Native Hawaiian recognition took a major step when the Obama Administration said it will consider procedures to re-establish a political relationship with Hawaiians.
Starting Monday, the U.S. Department of the Interior will hold public meetings statewide on how to develop a formal government-to-government relationship with Hawaiians.
"It's critically important and what a surprise," said state and former Office of Hawaiian Affairs Trustee Sen. Clayton Hee.
The meetings are part of a long process in which Hawaiian could end up with the same tribal status that native American groups now have.
The Obama administration's plan provides many of the same benefits sought by the Akaka bill. But unlike the Akaka bill, it does not require approval from Congress.

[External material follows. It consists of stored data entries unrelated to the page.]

Relaxed structures: Ama2 Sr2GeSe4(010) on P42/nmc HfO2(100)

1 cell of Sr2GeSe4(010) on 4 of HfO2(100), with [001] along [010]; the film is strained by +0.1% and −4.2% in the plane and +2.1% along its normal. The learned potential PET-MAD placed the film on the substrate, for up to three pairs of terminations. DFT then relaxed up to 6 Å on each side of the interface, with the rest of the substrate held and the rest of the film rigid, and the same atoms of each slab alone.

The interface (8 Ge, 44 Hf, 88 O, 32 Se and 16 Sr atoms), relaxed in r2SCAN+rVV10:
188
Lattice="7.1284 0 0 0 10.3046 0 0 0 53.76" pbc="T T F"
O 1.782 0.911 6.531
O 5.346 0.911 6.531
O 1.782 6.063 6.531
O 5.346 6.063 6.531
O 1.781 3.343 6.596
O 5.345 3.343 6.596
O 1.781 8.495 6.596
O 5.345 8.495 6.596
Hf -0.001 2.046 6.871
Hf 3.564 2.046 6.871
Hf -0.001 7.199 6.871
Hf 3.564 7.199 6.871
Hf 1.782 4.676 8.135
Hf 5.347 4.676 8.135
Hf 1.782 9.829 8.135
Hf 5.347 9.829 8.135
O 0.001 0.693 8.383
O 3.565 0.693 8.383
O 3.563 3.313 8.43
O 7.128 3.313 8.43
O 0.001 5.846 8.383
O 3.565 5.846 8.383
O 3.563 8.465 8.43
O 7.128 8.465 8.43
O 1.781 4.135 10.196
O 5.345 4.135 10.196
O 1.781 9.288 10.196
O 5.345 9.288 10.196
O 1.783 1.568 10.352
O 5.347 1.568 10.352
Hf 0.002 2.522 10.362
Hf 3.566 2.522 10.362
O 1.783 6.72 10.352
O 5.347 6.72 10.352
Hf 0.002 7.675 10.362
Hf 3.566 7.675 10.362
Hf 1.782 0 12.035
Hf 5.346 0 12.035
O 0 1.038 12.035
O 3.564 1.038 12.035
O 0 3.615 12.035
O 3.564 3.615 12.035
Hf 1.782 5.152 12.035
Hf 5.346 5.152 12.035
O 0 6.191 12.035
O 3.564 6.191 12.035
O 0 8.767 12.035
O 3.564 8.767 12.035
O 1.782 1.538 13.817
O 5.346 1.538 13.817
Hf 0 2.576 13.817
Hf 3.564 2.576 13.817
O 1.782 4.114 13.817
O 5.346 4.114 13.817
O 1.782 6.69 13.817
O 5.346 6.69 13.817
Hf 0 7.729 13.817
Hf 3.564 7.729 13.817
O 1.782 9.266 13.817
O 5.346 9.266 13.817
Hf 1.782 0 15.599
Hf 5.346 0 15.599
O 0 1.038 15.599
O 3.564 1.038 15.599
O 0 3.615 15.599
O 3.564 3.615 15.599
Hf 1.782 5.152 15.599
Hf 5.346 5.152 15.599
O 0 6.191 15.599
O 3.564 6.191 15.599
O 0 8.767 15.599
O 3.564 8.767 15.599
O 1.782 1.538 17.381
O 5.346 1.538 17.381
Hf 0 2.576 17.381
Hf 3.564 2.576 17.381
O 1.782 4.114 17.381
O 5.346 4.114 17.381
O 1.782 6.69 17.381
O 5.346 6.69 17.381
Hf 0 7.729 17.381
Hf 3.564 7.729 17.381
O 1.782 9.266 17.381
O 5.346 9.266 17.381
Hf 1.782 0 19.164
Hf 5.346 0 19.164
O 0 1.038 19.164
O 3.564 1.038 19.164
O 0 3.615 19.164
O 3.564 3.615 19.164
Hf 1.782 5.152 19.164
Hf 5.346 5.152 19.164
O 0 6.191 19.164
O 3.564 6.191 19.164
O 0 8.767 19.164
O 3.564 8.767 19.164
Hf 3.573 2.5 20.834
O 1.786 6.753 20.83
Hf 7.109 7.651 20.845
O 1.772 1.571 20.86
O 5.363 1.555 20.876
Hf 0.008 2.548 20.853
O 5.325 6.696 20.898
Hf 3.556 7.719 20.9
O 5.355 4.115 20.973
O 1.729 4.154 20.963
O 1.876 9.312 21.029
O 5.325 9.286 20.998
O 3.481 3.421 22.68
O 0.008 5.951 22.705
O 0.008 8.562 22.695
O 3.574 0.802 22.753
O 0.036 3.402 22.765
O 3.489 5.937 22.784
O 0.006 0.799 22.898
Hf 5.309 4.85 22.928
O 3.671 8.542 22.89
Hf 1.752 4.756 22.986
Hf 1.795 9.941 23.045
Hf 5.384 9.922 23.025
Hf 3.551 2.194 24.245
Hf 0.006 7.303 24.271
Hf 0.017 2.231 24.39
O 5.29 3.485 24.42
Hf 3.427 7.224 24.434
O 5.33 6.274 24.494
O 1.796 3.462 24.612
O 1.721 6.124 24.624
O 1.746 8.595 24.564
O 1.826 1.02 24.675
O 5.258 1.022 24.683
O 5.684 8.769 24.716
Sr 5.596 10.051 26.722
Se 3.983 7.453 27.149
Se 6.463 2.692 27.189
Sr 2.058 2.631 28.385
Se 0.924 5.546 28.459
Ge 2.211 7.478 28.707
Se 0.776 9.366 28.69
Se 4.138 0.544 29.341
Ge 5.524 2.436 29.387
Se 4.275 4.371 29.646
Sr 5.851 7.145 29.646
Se 0.176 2.35 30.94
Se 3.208 7.552 30.86
Sr 1.808 10.069 31.703
Sr 1.915 4.938 31.754
Se 0.183 7.471 32.472
Se 3.145 2.318 32.564
Sr 5.779 2.318 33.791
Se 4.337 5.522 34.054
Ge 5.65 7.47 34.139
Se 4.335 9.418 34.059
Ge 2.086 2.318 34.693
Se 0.772 0.37 34.775
Se 0.771 4.266 34.776
Sr 2.215 7.468 35.04
Se 6.708 7.471 36.269
Se 3.747 2.319 36.36
Sr 5.398 4.893 37.113
Sr 5.397 10.048 37.109
Se 3.747 7.471 37.862
Se 6.709 2.318 37.954
Sr 2.215 2.318 39.181
Se 0.773 5.522 39.445
Se 0.771 9.418 39.45
Ge 2.086 7.47 39.529
Ge 5.65 2.318 40.084
Se 4.336 0.37 40.166
Se 4.335 4.266 40.167
Sr 5.779 7.468 40.431
Se 3.144 7.471 41.66
Se 0.183 2.319 41.75
Sr 1.79 4.915 42.499
Sr 1.946 10.113 42.459
Se 3.25 2.435 43.331
Se 0.152 7.51 43.293
Sr 5.863 1.902 44.558
Se 4.283 9.507 44.599
Se 4.167 5.709 44.821
Ge 5.557 7.612 44.92
Ge 2.34 2.294 45.523
Se 0.834 4.155 45.536
Se 1.01 0.368 45.658
Sr 2.016 7.755 45.735
Se 4.025 2.272 47.134
Se 6.432 7.681 47.142
Sr 5.609 4.812 47.244

The strained slab of Ama2 Sr2GeSe4(010) alone (8 Ge, 32 Se and 16 Sr atoms), relaxed in r2SCAN+rVV10:
56
Lattice="7.1284 0 0 0 10.3046 0 0 0 33.6" pbc="T T F"
Sr 5.628 9.986 6.654
Se 6.433 2.547 6.765
Se 4.016 7.466 6.757
Sr 2.019 2.593 8.159
Se 1.013 5.522 8.241
Ge 2.344 7.453 8.393
Se 0.838 9.324 8.387
Ge 5.556 2.461 8.985
Se 4.165 0.55 9.081
Se 4.272 4.359 9.3
Sr 5.858 7.069 9.319
Se 0.157 2.357 10.614
Se 3.256 7.575 10.583
Sr 1.799 10.066 11.416
Sr 1.941 4.953 11.45
Se 0.186 7.471 12.16
Se 3.148 2.318 12.252
Sr 5.782 2.319 13.479
Se 4.339 5.522 13.742
Se 4.338 9.418 13.748
Ge 5.653 7.47 13.827
Ge 2.088 2.318 14.382
Se 0.775 0.371 14.463
Se 0.774 4.266 14.465
Sr 2.217 7.469 14.729
Se 3.75 2.319 16.048
Se 6.711 7.471 15.957
Sr 5.401 4.894 16.801
Sr 5.4 10.048 16.797
Se 6.712 2.318 17.643
Se 3.75 7.471 17.551
Sr 2.218 2.319 18.869
Se 0.775 5.522 19.133
Se 0.774 9.418 19.138
Ge 2.089 7.47 19.218
Ge 5.653 2.318 19.772
Se 4.339 0.371 19.854
Se 4.338 4.266 19.855
Sr 5.782 7.469 20.119
Se 3.147 7.471 21.348
Se 0.186 2.319 21.439
Sr 1.949 10.114 22.148
Sr 1.793 4.915 22.187
Se 3.253 2.435 23.019
Se 0.154 7.511 22.981
Sr 5.865 1.902 24.246
Se 4.286 9.508 24.287
Se 4.17 5.709 24.509
Ge 5.56 7.612 24.609
Ge 2.342 2.295 25.212
Se 0.836 4.156 25.225
Se 1.012 0.368 25.346
Sr 2.018 7.755 25.424
Se 4.028 2.273 26.823
Se 6.435 7.682 26.83
Sr 5.612 4.812 26.933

Experts said such a relationship also will help protect many native Hawaiian programs, which have come under legal attack in the wake of U.S. Supreme Court's Rice vs. Cayetano ruling, which barred race-based programs for Hawaiians.
"I don't see this as anything to fear. Quite frankly, I see it as something to embrace," said Hee, D-Kaneohe.
"There are approximately 700 tribes that are federally recognized throughout the lower 48."
In a rare joint statement, Hawaii's congressional delegation -- Sen. Mazie Hirono, Sen. Brian Schatz, Rep. Tulsi Gabbard and Rep. Colleen Hanabusa -- applauded the Obama administration.
"This notice represents an historic opportunity to address years of injustice and marks a positive step forward in the push for Native Hawaiian self-determination," they said.
But University of Hawaii law professor Williamson Chang said that many Hawaiians reject the model proposed by the feds. They see Hawaii as being "occupied" by the U.S. Government and don't recognize American sovereignty over Hawaii.
"Hawaiians won't be satisfied by the federal recognition or the government-to-government recognition on a tribal level," he said.
Office of Hawaiian Affairs CEO Kamana'opono Crabbe added that the rulemaking process proposed by the Interior Department is "only one option for consideration."
"The decision of whether to walk through the federal door or another will be made by delegates to a Native Hawaiian 'aha and ultimately our people," Crabbe said.
"We are committed to keeping all of our doors open so our people can have a full breadth of options from which to chose what is best for themselves and everyone in Hawaii."